Despite the "4.2x faster" claim in the v1.0 release notes, our real-world streaming ingestion (single process) sees a 90% drop in TPS (Transactions Per Second) and a 7x increase in total elapsed time.
Benchmark Comparison
Dataset: 10M Vectors, 1024 Dimension, Random Float32
Hardware: Linux, Single Process
Distance: Cosine
| Metric | v0.4.x (Legacy) | v1.3.5 (Current) | Impact |
|---|---|---|---|
| Batch Size | 5,000 | 1,500 | (Noted diff) |
| Progress | 3.5M / 10M | 3.5M / 10M | Same Checkpoint |
| Total Time | 1h 03m | 7h 21m | ~7x Slower |
| Avg TPS | 923 docs/s | 133 docs/s | ~85% Drop |
| Avg Batch Latency | 5.4s (for 5k) | 12.8s (for 1.5k) | High Overhead |
Analysis & Questions
We observed that v1.3.5 suffers from high per-batch overhead and severe degradation as the collection size grows:
- Overhead: Processing 1.5k items (v1.3) takes 12.8s, whereas processing 5k items (v0.4) took only 5.4s. The new architecture seems to have extremely high fixed costs per
add()call. - Degradation: TPS dropped from 243 (at 500k) to 133 (at 3.5M).
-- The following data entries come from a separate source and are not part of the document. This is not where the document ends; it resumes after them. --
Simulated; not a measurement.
{"formula": "Hf3Ti2Rh3", "space_group": "Immm", "property": "electric field gradients and quadrupole couplings", "method": {"name": "r²SCAN", "program": "dft", "known_error": "In our tests on 74 crystals, none a known magnet or with a U, 83 quadrupole couplings lay typically 10% from the measured ones, but small ones can be far off, and in four salts with nearly degenerate d orbitals Fe's Mössbauer splittings were mostly 1.6 to 3 times too large."}, "notes": ["The gradients are for atoms at rest. Vzz is the tensor's principal value of largest size. A coupling is the size of eQVzz/h, for the isotope's tabulated quadrupole moment Q (Stone, IAEA, INDC(NDS)-0833, 2021). A site's number counts its element's sites in the structure's order.", "Spin–orbit coupling is left out, which can move the gradients at and beside Hf. In our tests it moved some heavy elements' by next to nothing, and Bi's in Bi₂Se₃ by over half.", "The gradients are those of the magnetic state, whose order, uneven filling of the orbitals or slight distortion can give a site a gradient or an asymmetry that the structure's symmetry forbids. Where it makes a site's atoms differ, the largest is given. An NQR line leaves out the hyperfine field of that order, which would split it.", "The remaining notes are on the crystal's structure and ground state.", "r²SCAN can give a metal moments that are too large, or that the real one lacks, and can choose the wrong order."], "caution": "Some of these results are doubtful; see the notes after them.", "values": {"sites": {"Hf1": {"Vzz_1e21_V_per_m2": -6.1, "asymmetry": 0.44, "isotope": "177Hf", "quadrupole_coupling_size_MHz": 497, "highest_NQR_line_MHz": 104}, "Hf2": {"Vzz_1e21_V_per_m2": -0.96, "asymmetry": 0.83, "isotope": "177Hf", "quadrupole_coupling_size_MHz": 78.2, "highest_NQR_line_MHz": 15.5}, "Ti": {"Vzz_1e21_V_per_m2": -2.16, "asymmetry": 0.16, "Vzz_axis": "at 54° to its shortest bond (to Ti)", "isotope": "49Ti", "quadrupole_coupling_size_MHz": 12.9, "highest_NQR_line_MHz": 2.76}, "Rh1": {"Vzz_1e21_V_per_m2": 2.19, "asymmetry": 0.84}, "Rh2": {"Vzz_1e21_V_per_m2": 3.24, "asymmetry": 0.86}}}, "structure": {"cell": {"a": 3.362, "b": 4.41, "c": 18.516}, "sites": [["Hf", "2a", 0, 0, 0], ["Hf", "4j", 0.5, 0, 0.3754], ["Ti", "4i", 0, 0, 0.2437], ["Rh", "2c", 0.5, 0.5, 0], ["Rh", "4j", 0.5, 0, 0.1209]], "relaxed_in": "r²SCAN", "starting_structure": "a calculated one from the Alexandria database"}, "ground_state": {"method": "r²SCAN", "program": "dft", "energy_above_hull_meV_per_atom": 28, "magnetic_order": "antiferromagnetic"}, "notes_on_the_results": {"notes": ["At Hf1, Hf2, Rh1 and Rh2, a coarser mesh of k-points may change the gradient by up to a quarter, or by 0.04 × 10²¹ V/m² where it is small.", "Where the asymmetry is near 1, Vzz's sign and axis say little.", "The remaining notes are on the crystal's structure and ground state.", "Another structure of this formula, one built by analogy with a form of Hf₃Ti₂Ga₃, in space group P6_3/mcm, lies 26 meV per atom below the crystal.", "In its magnetic order, a distortion shifts atoms by up to 0.03 Å, which is averaged out in the structure that is given."]}, "run_times": {"this_property": ["r²SCAN single point with electric field gradients, 2 runs (16 atoms, spin-polarised): 1.9 min (360 k-points) and 4.7 min (750 k-points) on 16 vCPUs (Intel Xeon)."]}}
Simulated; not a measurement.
{"formula": "Ba2AgZn4Al3", "space_group": "P-4m2", "property": "plasma frequency and Fermi velocity", "method": {"name": "r²SCAN", "program": "The DFT code and BoltzTraP2 26.3.1", "known_error": "In our tests on 28 metals, its plasma frequencies missed the measured ones by 13% in the median and were mostly too high, most of all in the magnets Fe and FeSn, at 1.7 and 2.6 times the measured."}, "notes": ["BoltzTraP2 interpolated the bands from 594 irreducible k-points. The sums over the Fermi surface are at 300 K, without spin–orbit coupling. The plasma frequency is Drude's, unscreened. All electrons are taken to have one mean free path λ, which isn't calculated. Correlations that make electrons heavier are left out."], "structure": {"cell": {"a": 4.598, "c": 10.76}, "sites": [["Ba", "2g", 0, 0.5, 0.2517], ["Ag", "1a", 0, 0, 0], ["Zn", "1c", 0.5, 0.5, 0.5], ["Zn", "1d", 0, 0, 0.5], ["Zn", "2g", 0, 0.5, 0.8739], ["Al", "1b", 0.5, 0.5, 0], ["Al", "2g", 0, 0.5, 0.6236]], "relaxed_in": "r²SCAN", "starting_structure": "a calculated one from the Alexandria database"}, "values": {"plasma_frequency_eV": 4.18, "rms_fermi_velocity_1e5_m_per_s": 6.14, "resistivity_times_mean_free_path_1e-16_ohm_m2": 18.4, "lowest_plasma_frequency_eV": 3.3, "highest_plasma_frequency_eV": 4.55, "resistivity_times_mean_free_path_along_best_axis_1e-16_ohm_m2": 15.4, "resistivity_times_mean_free_path_along_worst_axis_1e-16_ohm_m2": 30.8}, "ground_state": {"method": "r²SCAN", "program": "dft", "energy_above_hull_meV_per_atom": 59, "magnetic_order": "none"}, "notes_on_the_results": {"notes": ["The plasma frequency is 4.55 eV in the ab plane and 3.30 along c, with a root mean square of 4.18. On their own k-mesh, these sums have 0.40 states per eV and atom at the Fermi level.", "The resistivity times λ is 15.4 × 10⁻¹⁶ Ω m² in the ab plane and 30.8 along c, with a harmonic mean of 18.4."]}, "run_times": {"this_property": ["r²SCAN single point with band energies (10 atoms, 196 k-points, bands at 40 k-points): 22 s on 4 vCPUs (AMD EPYC).", "r²SCAN single point with band energies, 6 runs (10 atoms, 196 k-points): from 12 s (bands at 228 k-points) to 24 s (bands at 594 k-points) on 16 vCPUs (AMD EPYC), summing to 1.9 min.", "BoltzTraP2, band interpolation and Boltzmann transport, 4 runs (10 atoms): from 8 s (6 bands, 40 irreducible k-points) to 13 s (7 bands, 228 irreducible k-points) on 4 vCPUs (Intel Xeon), summing to 43 s.", "Together these used 34 vCPU-minutes."]}}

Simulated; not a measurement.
{"formula": "ScMgCuGa", "space_group": "F-43m", "property": "relaxed structure and formation energy", "method": {"name": "r²SCAN", "program": "dft", "known_error": "On alloys and other crystals with few anions or none in our tests, it missed measured formation enthalpies by 0.05 eV per atom and volumes by 1.5% on average. Its competing phases and elements may have used any of our builds. Put on one zero, their energies agreed within 0.13 meV per atom in nine of ten, but about one magnetic run in fifty ended in another state."}, "notes": ["A learned potential took the relaxation's first steps, and DFT finished it. No distortion of lower symmetry was looked for, except any that an order of spins or orbitals brings, so the crystal may be unstable against one.", "The hull is built from a list of measured and predicted phases of these elements, in the same method. Most of those were relaxed by a learned potential and then loosely by DFT, which in a few left the potential's cell as it was.", "In our tests the cohesive energies of 22 transition metals missed by 0.4 eV per atom on average, and a compound carries its elements' errors in proportion.", "The states at the Fermi level are averaged over about 0.1 eV.", "The formation energy is relative to hcp Sc (ferromagnetic in r²SCAN, unlike the real metal; the moments lower that metal by about 40 meV per Sc atom), hcp Mg, fcc Cu and α-Ga.", "Our list of phases has no other structure of this formula, so none was compared."], "structure": {"cell": {"a": 6.47}, "sites": [["Sc", "4a", 0, 0, 0], ["Mg", "4b", 0.5, 0.5, 0.5], ["Cu", "4c", 0.25, 0.25, 0.25], ["Ga", "4d", 0.75, 0.75, 0.75]], "relaxed_in": "r²SCAN", "before_relaxation": {"source": "a calculated one from the Open Quantum Materials Database", "space_group": "F-43m", "cell": {"a": 6.499}, "sites": [["Sc", "4a", 0, 0, 0], ["Mg", "4b", 0.5, 0.5, 0.5], ["Cu", "4c", 0.25, 0.25, 0.25], ["Ga", "4d", 0.75, 0.75, 0.75]]}}, "values": {"formation_energy_eV_per_atom": -0.372, "energy_above_hull_meV_per_atom": 53, "cohesive_energy_eV_per_atom": 3.49, "band_gap_eV": 0.0, "states_at_fermi_level_per_eV_per_atom": 0.32, "unenhanced_sommerfeld_coefficient_mJ_per_K2_per_mol_of_atoms": 0.76, "density_g_per_cm3": 4.97, "volume_Å3_per_atom": 16.93, "magnetic_order": "none", "dimensions_of_bonding": 3, "is_polar": false, "nearest_neighbours_Å": {"Mg–Cu": 2.8, "Mg–Ga": 2.8, "Sc–Cu": 2.8}, "neighbours": {"Sc": "4 Cu at 2.80 Å, 4 Ga at 2.80 Å and 6 Mg at 3.24 Å", "Mg": "4 Cu at 2.80 Å, 4 Ga at 2.80 Å and 6 Sc at 3.24 Å", "Cu": "4 Sc at 2.80 Å, 4 Mg at 2.80 Å and 6 Ga at 3.24 Å", "Ga": "4 Mg at 2.80 Å, 4 Sc at 2.80 Å and 6 Cu at 3.24 Å"}, "lowest_mixture_of_other_formulas": [{"formula": "ScCuGa", "space_group": "Imm2", "share_of_atoms": 0.5, "formation_energy_eV_per_atom": -0.561, "structure_is_from": "Alexandria"}, {"formula": "Mg2Cu", "space_group": "Fddd", "share_of_atoms": 0.25, "formation_energy_eV_per_atom": -0.095, "structure_is_from": "the Materials Project"}, {"formula": "ScMgGa", "space_group": "P6_3/mmc", "share_of_atoms": 0.25, "formation_energy_eV_per_atom": -0.482, "structure_is_from": "OQMD"}], "energy_above_that_mixture_meV_per_atom": 53}, "notes_on_the_results": {"notes": ["No lower state came from starting with parallel spins."]}, "run_times": {"relaxation_and_ground_state": ["The learned potential PET-MAD, first guess at the structure, which DFT may not use (4 atoms): 11 s on 4 vCPUs (Intel Xeon).", "r²SCAN single point, 4 runs (4 atoms): from 5 s (8×8×8 k-mesh, light settings) to 7 s (8×8×8 k-mesh, spin-polarised, light settings) on 4 vCPUs (AMD EPYC), summing to 25 s.", "r²SCAN relaxation, 2 runs (4 atoms, 4 steps): 7 s (8×8×8 k-mesh) and 17 s (15×15×15 k-mesh) on 4 vCPUs (AMD EPYC).", "r²SCAN single point with band energies (4 atoms, 9×9×9 k-mesh, bands at 108 k-points): 10 s on 4 vCPUs (AMD EPYC).", "Together these used 4.7 vCPU-minutes."]}}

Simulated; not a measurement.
{"formula": "Mg3(PO4)2", "space_group": "P2_1/c", "property": "Bader charges", "method": {"name": "r²SCAN, with Bader's analysis of the density", "program": "our DFT code", "known_error": "In our tests on over 100 crystals, our DFT code's and VASP's mean charges of an element differed by 0.01 e in the median, and by about 0.3 e at most, in perchlorates, where our DFT code's match a calculation with all the electrons."}, "notes": ["A Bader charge is not an oxidation state: in a salt it's usually smaller, and in an alloy it also counts how the atoms share the space.", "Our own script averages the atoms' charges, and gives any maximum of the density on a bond between two like atoms of a non-metal or metalloid to those atoms.", "The remaining notes are on the crystal's structure and ground state.", "The gap in r²SCAN is typically 20 to 30% too narrow, by our tests."], "structure": {"cell": {"a": 5.899, "b": 4.735, "c": 10.198, "beta": 90.6}, "sites": [["Mg", "2a", 0, 0, 0], ["Mg", "4e", 0.2614, 0.0121, 0.7228], ["P", "4e", 0.2444, 0.5756, 0.903], ["O", "4e", 0.033, 0.7306, 0.8384], ["O", "4e", 0.2249, 0.2454, 0.3957], ["O", "4e", 0.2437, 0.6876, 0.0445], ["O", "4e", 0.442, 0.6911, 0.8231]], "relaxed_in": "r²SCAN", "starting_structure": "a calculated one from the Materials Project"}, "values": {"mean_charges_e": {"Mg": 1.78, "P": 3.87, "O": -1.63}, "mean_basin_volumes_Å3": {"Mg": 4.8, "P": 2.7, "O": 15.3}}, "ground_state": {"method": "r²SCAN", "program": "our DFT code", "energy_above_hull_meV_per_atom": 0, "magnetic_order": "none"}, "run_times": {"this_property": ["Our DFT code, r²SCAN single point with Bader charges (26 atoms, 128 k-points): 16 s on 16 vCPUs (AMD EPYC)."]}}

The HNSW index construction seems much more expensive in the Rust implementation compared to the old DuckDB/C++ one.
Questions:
- Is this massive regression expected for small/medium batch sizes (1.5k)?
- Is there a recommended
hnsw:construction_efor other config to tune for write-heavy scenarios in v1.3? - Does v1.3 enforce strict WAL/fsync that v0.4 didn't, causing IO bottlenecks?
We really want to leverage the new features in v1.0+, but this write performance makes it impossible for our scale. Any advice is appreciated!